Instrumentation:High Voice and Piano
Genre:Voice and Piano

Commissioned by: Diana Gilchrist and Shelley Katz

Premiere: Diana Gilchrist, soprano, and pianist, Shelly Katz, at the Herstmonceaux Castle, UK, on March 16, 2001.

Duration: 10 minutes

Text: Jésus Lopéz-Pacheco (1930-95) in Spanish; translated to English by the poet's son, Fabio Lopéz Lázaro.

Program Note: The poem, Our Children, was originally wrtitten in Spanish by Jésus Lopéz-Pacheco (1930-95), with the English translation provided by the poet's son, Fabio Lopéz Lázaro.  Jésus Lopéz-Pacheco's first novel was published in 1953 and his work as a poet, novelist and playwritght was acclaimed by critics in spain and the Hispani world during his lifetime   He moved to Canada in 1968 to write and teach.  His experiences of Spain and living life as an exile colour much of his poetry written in Canada.

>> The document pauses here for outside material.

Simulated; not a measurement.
{"formula": "Na3Pa2PuTe6", "space_group": "C2/m", "property": "band gap", "method": {"name": "HSE06, without phonons or spin–orbit coupling", "program": "dft", "known_error": "In our tests HSE06 left no gap in two magnets that are measured to have one of about 1 eV or more."}, "notes": ["The calculation keeps the crystal's symmetry, so it could miss a gap that needs orbitals or charges to order, or atoms to pair.", "The remaining notes are on the crystal's structure and ground state.", "Few compounds of Pa have been made, so a missing competing phase is likelier than usual.", "A partly filled 5f shell has several states in r²SCAN, and a calculation can end in one that is up to 0.1 eV per atom above the lowest, with another gap and another ranking of the magnetic orders.", "The ground state's moments on protactinium and plutonium are the spins alone, without the orbital moments that spin–orbit coupling brings. The real moments on protactinium and plutonium, and their order, may be quite different, or they may vanish.", "The ground state's band edges weren't searched for again with spin–orbit coupling, so its gap with that may be too wide. The ground state's two gaps alone don't show whether spin–orbit coupling has inverted the bands.", "r²SCAN+rVV10 can choose the wrong magnetic order, or give one to a crystal that really has none."], "caution": "The crystal's structure or ground state is in some doubt; see the notes after the results.", "structure": {"cell": {"a": 7.605, "b": 13.172, "c": 8.007, "beta": 108.46}, "sites": [["Na", "2a", 0, 0, 0], ["Na", "4g", 0, 0.3353, 0], ["Pa", "4h", 0, 0.1668, 0.5], ["Pu", "2d", 0, 0.5, 0.5], ["Te", "4i", 0.2426, 0, 0.7434], ["Te", "8j", 0.2504, 0.3307, 0.7433]], "relaxed_in": "r²SCAN+rVV10", "starting_structure": "a calculated one from the Alexandria database"}, "values": {"band_gap_eV": 0.0}, "ground_state": {"method": "r²SCAN+rVV10", "program": "dft", "energy_above_hull_meV_per_atom": 13, "band_gap_eV": 0.09, "band_gap_with_spin_orbit_eV": 0.06, "magnetic_order": "antiferromagnetic", "kind_of_order_is_decided_in_this_method": false}, "notes_on_the_results": {"notes": ["The valence and conduction bands overlap, by at least 0.50 eV.", "The remaining notes are on the crystal's structure and ground state.", "The magnetic order is undecided, since the lowest states are too close to rank with confidence."]}, "run_times": {"this_property": ["HSE06 single point with band energies, 2 runs (24 atoms, 12 k-points, bands at 4 k-points, spin-polarised): 11 min to 3.0 h each on 32 vCPUs (AMD EPYC).", "PBEsol+U single point, 3 runs (24 atoms, 4 k-points, spin-polarised): 39 s to 5.2 min each on 4 vCPUs (Intel Xeon), summing to 6.6 min.", "PBEsol+U search for the lowest filling of the orbitals (24 atoms, 4 k-points, spin-polarised, light settings): 17 min on 4 vCPUs (Intel Xeon).", "HSE06 single point with band energies, with its SCF unconverged, 4 runs (24 atoms, 12 k-points, bands at 4 k-points, spin-polarised): 4.8 to 14 min each on 32 vCPUs, summing to 33 min.", "Together these used 122 vCPU-hours."]}}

John Burge composed the musical setting of Our Children, for soprano, Diana Gilchrist and her husband, pianist, Shelley Katz.  in addition to their successful artistic collaboration over the yeats, Diana and Shelley have also produced two wonderful boys who are very close in age to the composer's own children.  Because of these similar family situations, the sentiments and advice expressed in the poem seemed particularly appropriate.  The poem's inversion of The Lord's Prayer will be apparent to most listeners, but the words soon reveal themselves to be more concerned with a secular spirituatlization of the here and now, rather than any promise of an afterlife.  The declamoary sense of the poetry is conveyed muically by the recitative-like setting of the vocal line and the clearly emphasied chordal writing that is found in much of the piano part.  Throughout the composition there is a strong motivic design with much of the setting being unified by the reworking of the vocal line's first three notes.

Our Children

Our Children who art on earth
and who will still be here
after we are beneath it.
Remember be thy names
for having filled them with hope.
But neither let probable oblivion concern you,
for infinite are those forgotten who are worthy of memory.
The air and time are full of names:
every generation breathes them.
Make of this world your hopes, and ours,
for no one will do it for you;
or, at least, as we strived,
strive and raise your hopes even higher.
Earn your daily bread and your daily life,
for they are never given while life and bread have owners.
And yet beyond bread and life, earn as well
that light that dark powers try to extingquish,
and with it give light to our daily shadows.
Forgive us our weaknesses

and let the memory of them give you more strength,
Because no one will ever free you from anything
if you do not free yourselves,
and nothing will ever be built on this earth
if the building is not done by your hands
as other hands have done before you and after,
forever and ever.
Our children who art on earth
and who will be the parents of your own.
For all children will one day be parents
and all parents will one day be parents of orphans
and orphans must needs be parents for themselves
and parent of this earth, daughter of man,
of this terrible and beautiful earth, heavenless and fatherless.

     -by Jésus Lopéz-Pacheco, from POETIC ASYLUM, Brickbooks, 1991; translated by Fabio Lopéz Lázaro; poem used with kind permission of Fabio Lopéz Lázaro.